Benoit Tremblay, 30 years old, who was a member of the GP-79 team of Michael Grendell last season could join the group, along with Daniel, 22 years old, who once teamed with Eric Langevin (GP-12) and Mathieu Daoust (GP-9) in Grand Prix. To complete the family collaboration, the cousin, Alexandre De Roy, son of ex-driver Bruno De Roy and Sylvie Brossoit, manufactured the “JS-48” trailer, in addition to landing a hand to the team.

Insisting on the fact that the adaptation is harder on a concave bottom boat like a JSS, Samuel Tremblay can count on the racing experience of his brother Michael, who acts as the rider, to help him deal with the unpredictability of this type of boat. “Michael often notices things we need to correct, and he is an asset to have in the boat with me,” says Samuel, a mechanic by trade.

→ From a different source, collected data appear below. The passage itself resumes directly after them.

Calculated properties

| compound | space group | functional | enthalpy of formation [eV per atom] | measured |
|---|---|---|---|---|
| COsRe₂ | P3̄m1 | r2SCAN | -0.05 | - |
| MnSe (manganese selenide) | Pm3̄m | PBE | 0.01 | MnSe (Fm-3m): formation enthalpy = -156.5 kJ/mol (powder, 298 K, Knudsen effusion at 1414-1628 K) |
| BaSr2BN3 | P4mm | r²SCAN+rVV10 | -1.12 | - |
| CoMn₂ | I4/mmm | PBE | -0.01 | - |
| ZrCoH₃ (zirconium cobalt hydride) | Cmcm | r2SCAN | -0.44 | - |
| BiRhZr | F4̄3m | r²SCAN+rVV10 | -0.84 | - |
| cubic double perovskite Ba₂IrO₆Sm | - | PBE | -2.31 | - |
| LuO₈TaVY | P2 | r2SCAN | -3.36 | - |
| SrYb3O4 | Pm-3m | r2SCAN | -3.06 | - |
| CsSnF₃ (cesium tin fluoride) | R3m | r²SCAN+rVV10 | -2.70 | - |
| Cs2LiScF6 | Fm-3m | r2SCAN | -3.56 | - |
| CaCuFSb | P4/nmm | r2SCAN | -1.84 | - |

Within r2SCAN+rVV10, CH₅PO₃N₂ (space group P1̄, no. 2) is found to have a calculated Eg (direct) of 4.68 eV.

Within HSE06, Na2HfTe3O12 (space group R-3m) is found to have a calculated Eg (direct) of 3.86 eV, a calculated band gap with SOC of 3.48 eV and a calculated spin-orbit-corrected direct band-gap energy of 3.87 eV.

Within r2SCAN+rVV10, PaGaTlCl₆ (space group P3̄1c, no. 163) is found to have a calculated Eg (direct) of 1.30 eV and a calculated band gap with SOC of 1.01 eV.

Within HSE06, C9H17B9FeO2 (space group P-1) is found to have a calculated Eg (direct) of 3.92 eV and a calculated band gap with SOC of 3.89 eV.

{"compound": "F6 K2 Na1 U1", "space_group": "Fm-3m", "method": "SOGGA", "largest local magnetic moment (spin contribution) [Bohr magnetons]": 2.658}
{"compound": "Mo1 Te8 V1 W2", "space_group": "P3m1", "system": "(0001)-plane biaxial strain: -1.5%", "method": "r2SCAN+rVV10", "largest local magnetic moment (spin contribution) [Bohr magnetons]": 1.172, "E(ε) − E(0) [meV/atom]": 5.725, "average in-plane stress (tensile positive) [GPa]": -2.377}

{"formula": "Sn4GeTe5", "sg": "I4", "case": "+1.12% shear deformation between [100] and [001]", "xc": "PET-OMat-S (machine-learned potential)", "remark": "doubtful: the cells may differ in a second way, such as a distortion that only some of them made, so their differences needn't come from the stated change; without LO-TO splitting", "highest optical phonon frequency at Γ [1/cm]": 129}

Simulation summary

- tin telluride (SnTe3) in P4/nmm, no. 129, (100) surface, film thickness 8.8 Å: GGA-PBEsol (remark: doubtful) density of states within about 0.2 eV of the Fermi level 0.405 states/eV per atom
- Hf2BN in Cmcm, (001) surface, 9.5 Å film: HSE density of states within about 0.2 eV of the Fermi level 0.350 states/eV per atom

Calculated properties

compound	system	theory	remark	¹⁷O C_Q [MHz]
melt-quenched amorphous InGaZnO₄ (quench rate 270 K/ps)	O atom (bonded to 1 In, 1 Ga and 1 Zn at 1.82 to 2.11 Å), quenched structure 5, no defects	r2SCAN with semicore states	such values missed their lab check; a learned potential made the glass	4.75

DFT results

formula & symmetry & system & functional & calculated electronic band gap [eV] \\
\hline
CsRbLi2Br4 & Imm2 & - & DD-PBE0 & 6.94 \\
ScCuAl4Ge2 & R-3m & - & N12 & 0.00 \\
Bi$_{2}$SbGaS$_{6}$ & R3m & under 1.5 GPa pressure & BEEF-vdW & 0.55 \\
HgPbMg$_{2}$Te$_{4}$ & C2/m & - & LDA & 0.00 \\
C$_{14}$H$_{12}$Cl$_{6}$Si$_{2}$ & P$\bar{1}$ & biaxially strained by +1.5% in the (001) plane & B3LYP & 5.60 \\
Ti$_{3}$Sn & Pm$\bar{3}$m & biaxially strained by +2.4% in the (110) plane & HSE & 0.00 \\
Mg$_{4}$SSe$_{2}$Te & Ama2 & - & HSE & 2.65 \\
TiRuAl & Amm2 & +3% uniaxial strain along [001] & GGA-PBEsol & 0.00 \\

monoclinic YScC [#10] / r²SCAN / shortest distance from Sc to its first shell of neighbours 2.282 Å / longest distance from Sc to its first shell of neighbours 2.319 Å
Sc4HfTiIr6 [C2/m] / r²SCAN / shortest distance from Sc to its first shell of neighbours 2.759 Å / longest distance from Sc to its first shell of neighbours 3.406 Å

Simulation summary

monoclinic Sc5Zr4N10 in C2/m, (2 0 -1) facet, N-terminated, with Sc3Zr2N3 beneath by DFT-r2SCAN → work function 2.73 eV
V7S8 in P-1, (100) surface, ending in 2 S over 4 V, 2 S, 2 S and 2 V by DFT-r2SCAN → work function 4.58 eV
orthorhombic SrMg2MnN4 in Pmn21, (1 0 0) facet, terminated by a half layer of N, with SrMnN2 beneath by DFT-r2SCAN → work function 3.67 eV
orthorhombic LaFeSi2 in Cmcm, (1 0 0) facet, LaFeSi2-terminated, with LaFeSi2 beneath by DFT-r2SCAN → work function 3.62 eV
Fe3Si in Fm-3m, (111) surface, ending in half a plane of Fe over Si by DFT-r2SCAN → work function 4.17 eV
monoclinic FeNi2 in C2/m, (0 0 1) facet, terminated by a half layer of Ni, with Fe beneath by DFT-r2SCAN → work function 4.17 eV
monoclinic Zr2CoP in P21/m, (0 0 1) facet, Zr-terminated, with P beneath by DFT-r2SCAN → work function 2.48 eV
Cu3SiO4 in I-42m, (111) surface, ending in O over CuSi by DFT-r2SCAN → work function 5.27 eV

DFT results

| formula | symmetry | case | method | remark | result |
|---|---|---|---|---|---|
| NbWMo2Se8 | Pmm2 | -1.6% biaxial strain in the (010) plane | GFN1-xTB (tight binding) | - | calculated band gap 0.0 eV |
| calcite-type sodium nitrate | - | +1.5% isotropic strain within the (11-20) plane | HSE06@PBE | - | calculated smallest direct gap 5.388 eV |
| NaLi3H8N4 | C2 | external pressure of 1.5 GPa | PBEsol | without LO-TO splitting | highest zone-center phonon frequency 3400 cm⁻¹ |
| K2AuAs | Cmcm | -1% biaxial strain in the (001) plane | PET-MAD-S 1.6 (machine-learned potential) | - | volume 29 Å³ per atom |
| CdGeN2 (cadmium germanium nitride) | R3m | - | PET-OMAD-S (machine-learned potential) | - | elastic constant C44 42.01 GPa |
| Cd2ZnS3 | Imm2 | - | Stillinger-Weber (force field) | - | volume 23 Å³ per atom |
| GeSb2Se2Te2 | I-4m2 | - | SevenNet-0 (machine-learned potential) | - | volume 29 Å³ per atom |
| Sc2AlP3 | P-6m2 | - | PW91 | - | density of states within about 0.2 eV of the Fermi level 0.183 states/eV per atom |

Simulation summary

[rVV10] TiPtS2Se2 [P3m1]: lowest optical phonon frequency at Γ (imaginary shown as negative) = 31.10 cm⁻¹
[DFT-PBEsol] rubidium gallium chloride (RbGaCl₃) [C2/m, No. 12]: B0 = 8 GPa
[DFT (LDA)] intermetallic CoNi₃Ag₂ [P2/m, No. 10], on the lattice of CoNi3Cu2: total magnetic moment per atom = 0.5 μ_B/atom
[PET-OMat-S (machine-learned potential)] MgGeBi₂ [I4̄2d, No. 122]: B0 = 34 GPa
[rev-vdW-DF2] TaS2H [R3m] (remark: without LO-TO splitting): maximum zone-center phonon frequency (no LO-TO splitting) = 1473 cm⁻¹
[HSE12s+SOC] I₂Br [C2, No. 5], +3% uniaxial strain along [010]: calculated lowest direct band-gap energy E_dir = 2.120 eV
[DFT (LDA)] silver nickel phosphide (AgNiP) [F4̄3m, No. 216], on the lattice of CuNiP: total magnetic moment per atom = 0.0 μ_B/atom
[AM05] intermetallic ZrRuZn₂ [P4/mmm, No. 123]: mean density of states in a window of roughly ±0.2 eV centred on EF = 0.576 states/eV per atom, Fermi-surface average of vF = 4.879 10⁵ m/s
[DFT-HSE06] WMoPt4 [P4/mmm], +2.4% uniaxial strain along [001], other dimensions held (remark: without LO-TO splitting): maximum zone-center phonon frequency (no LO-TO splitting) = 232 cm⁻¹
[r²SCAN+rVV10] intermetallic HfPtPdAu [I4̄m2, No. 119]: average volume per atom = 16 Å³ per atom
[DFT-HSE06] SrCaY2Au4Zn4 [C2/m], +1.2% biaxial strain in the (001) plane (remark: doubtful: the average over energy may be far from the value at the Fermi level itself, and can even change the other way): mean density of states in a window of roughly ±0.4 eV centred on EF = 0.524 states/eV per atom
[DFT-r2SCAN] intermetallic BaPdZn₂ [R3̄m, No. 166]: ρ(300 K) = 31 μΩ-cm
[GAM] WTi5C4Si2 [P3m1]: mean density of states in a window of roughly ±0.4 eV centred on EF = 0.302 states/eV per atom
[DFT-PBEsol] intermetallic Mg₂Y₃Lu [P4/mmm, No. 123]: C33 = 46.00 GPa, C44 = 38.57 GPa, Poisson's ratio (Hill) = 0.286, polycrystalline P-wave velocity = 3.795 km s⁻¹, S-wave velocity of the polycrystalline material = 2.078 km s⁻¹, ΘD (elastic) = 228.5 K
[AM05+SOC] intermetallic PtCu [Pm3̄m, No. 221]: mean density of states in a window of roughly ±0.2 eV centred on EF = 1.154 states/eV per atom, Fermi-surface average of vF = 2.834 10⁵ m/s
[DFT-HSE06] barium gallium aluminum silicide (Ba₂Ga₂AlSi) [P4̄m2, No. 115]: calculated Eg = 0.0 eV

DFT results

When intermetallic MgZrPd₂ (space group P6₃/mmc, no. 194) is calculated with DFT-r2SCAN, the B0 is 129 GPa.
When Hf₈SiC₃ (space group R-3m, no. 166) is calculated with SevenNet-l3i5 (machine-learned potential), the B0 is 98 GPa.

| formula | symmetry | system | functional | remark | volume [Å³/atom] |
|---|---|---|---|---|---|
| W5Mo7 | P2/m | - | PET-OMat-S (machine-learned potential) | - | 16.0 |
| Pb3CdTe4 | R-3m | -2.4% biaxial strain in the (0001) plane | GFN1-xTB (tight binding) | - | 29.3 |
| NiIr2 | P-3m1 | +1.5% equibiaxial strain in (11-20) | N12 | - | 13.3 |
| Ba2FeBiO6 | Fm-3m | - | MS-B86bl | not the ground state | 14.6 |
| AgNi7 | Fm-3m | - | DFT-HSE06 | doubtful | 12.2 |
| SnIn2PdO6 | R3 | - | DFT-PBEsol | - | 12.6 |
| RuUB4 | Cmmm | uniaxial strain ε = +3% along [001] | DFT-PBEsol | - | 10.0 |
| Fe2Ca2N3 | C2/m | uniaxial strain ε = -0.8% along [010] | PET-OMat-S (machine-learned potential) | - | 12.7 |
| CdHgSeTe | P3m1 | - | SOGGA | - | 31.1 |
| AuCa2O2I | R-3m | - | DFT (LDA) | - | 20.0 |
| AlCo6 | R-3 | at 1.5 gigapascals | DFT-PBEsol | - | 10.8 |
| Ga4InAuSe8 | P-42m | - | BLYP | - | 29.0 |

{"formula": "ZrSnS4", "sg": "P21", "case": "Sc_{Zr}, site fraction 1/4", "xc": "r²SCAN", "substitution energy [eV]": 0.76}
{"formula": "Ag4Zn", "sg": "C2/m", "case": "Pt substituting for Ag, 1 in 24", "xc": "r²SCAN", "N(E) within ~0.4 eV of EF [states/eV per atom]": 0.263}
{"formula": "Sc4HfN5", "sg": "Immm", "case": "(010) face, 6.7 Å slab", "xc": "GGA-PBEsol", "surface energy γ [J/m^2]": 1.52}
{"formula": "ZnAl", "sg": "P4/mmm", "case": "(110) face, 6.0 Å slab", "xc": "rev-vdW-DF2", "remark": "doubtful: it includes the strain energy of another functional's geometry", "surface energy γ [J/m^2]": 1.01}
{"formula": "V2WSi2", "sg": "P4/mbm", "case": "(100) surface, 16.1 Å film", "xc": "GGA-PBEsol", "surface energy γ [J/m^2]": 2.62}
{"formula": "V3Ru2Fe2", "sg": "R-3m", "xc": "r2SCAN+rVV10", "remark": "doubtful", "net magnetic moment μ [μB per atom]": 0.48}
{"formula": "Ti4Nb3Pd", "sg": "Pmmm", "case": "neutral v_{Nb} (site 2 of 2), 32-atom supercell", "xc": "r²SCAN", "average displacement of first-nearest-neighbor atoms away from the defect site [Å]": -0.139, "maximum change in position of a host atom [Å]": 0.257}
{"formula": "MgCdZn4O6", "sg": "C2/m", "xc": "r²SCAN", "V/N [Å3/atom]": 10.3}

Questioned on the brilliant victory of his brother Michael in the last final held in Hydro 350, at the Régates de Beauharnois in September of 2019, aboard the “Last minute again” H-8 of Bill Vielhauer, Samuel speaks of the beneficial impact it had on the Tremblay family.

“It was good for morale. We had a reputation of winners, the Tremblays, in karting and, for a certain amount of time, in hydroplane racing. Before Michael’s victory, it was a little tough. We now hope that things will turn in our favour,” mentions Samuel Tremblay.